### Task statement
Give the count of lines in the records below that contain "quadrupolar", with no other words.
── Records to use
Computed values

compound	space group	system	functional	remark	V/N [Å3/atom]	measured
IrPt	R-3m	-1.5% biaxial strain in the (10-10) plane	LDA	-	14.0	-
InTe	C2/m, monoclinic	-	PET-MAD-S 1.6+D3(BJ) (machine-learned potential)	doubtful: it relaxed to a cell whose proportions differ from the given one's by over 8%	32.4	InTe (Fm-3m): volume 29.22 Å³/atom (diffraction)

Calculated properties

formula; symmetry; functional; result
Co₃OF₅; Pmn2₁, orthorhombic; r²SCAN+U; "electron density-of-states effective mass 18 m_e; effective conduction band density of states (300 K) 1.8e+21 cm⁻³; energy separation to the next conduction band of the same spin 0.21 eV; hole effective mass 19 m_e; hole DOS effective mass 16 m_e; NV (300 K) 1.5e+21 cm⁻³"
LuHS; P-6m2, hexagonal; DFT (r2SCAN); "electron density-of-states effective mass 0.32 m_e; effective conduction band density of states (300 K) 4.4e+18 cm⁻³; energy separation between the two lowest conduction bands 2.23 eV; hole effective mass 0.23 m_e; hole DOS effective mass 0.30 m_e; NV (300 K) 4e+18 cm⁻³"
────
── Records to use
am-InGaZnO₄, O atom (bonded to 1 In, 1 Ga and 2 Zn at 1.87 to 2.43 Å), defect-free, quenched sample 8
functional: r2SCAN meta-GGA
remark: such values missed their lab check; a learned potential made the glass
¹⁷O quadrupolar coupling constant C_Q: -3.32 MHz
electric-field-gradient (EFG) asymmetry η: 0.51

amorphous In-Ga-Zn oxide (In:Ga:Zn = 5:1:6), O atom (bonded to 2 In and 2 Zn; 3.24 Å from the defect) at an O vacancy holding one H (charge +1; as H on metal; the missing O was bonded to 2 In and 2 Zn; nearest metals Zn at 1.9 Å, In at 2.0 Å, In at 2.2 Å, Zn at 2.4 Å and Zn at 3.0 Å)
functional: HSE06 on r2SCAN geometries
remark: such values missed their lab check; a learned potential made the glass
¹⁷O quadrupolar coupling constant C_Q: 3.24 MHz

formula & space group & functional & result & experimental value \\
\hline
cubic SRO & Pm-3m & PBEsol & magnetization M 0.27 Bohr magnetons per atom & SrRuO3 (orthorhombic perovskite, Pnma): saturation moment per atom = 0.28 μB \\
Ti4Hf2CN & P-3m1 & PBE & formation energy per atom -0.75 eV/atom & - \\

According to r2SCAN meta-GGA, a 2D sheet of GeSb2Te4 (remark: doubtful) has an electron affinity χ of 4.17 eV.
────
### Your response
2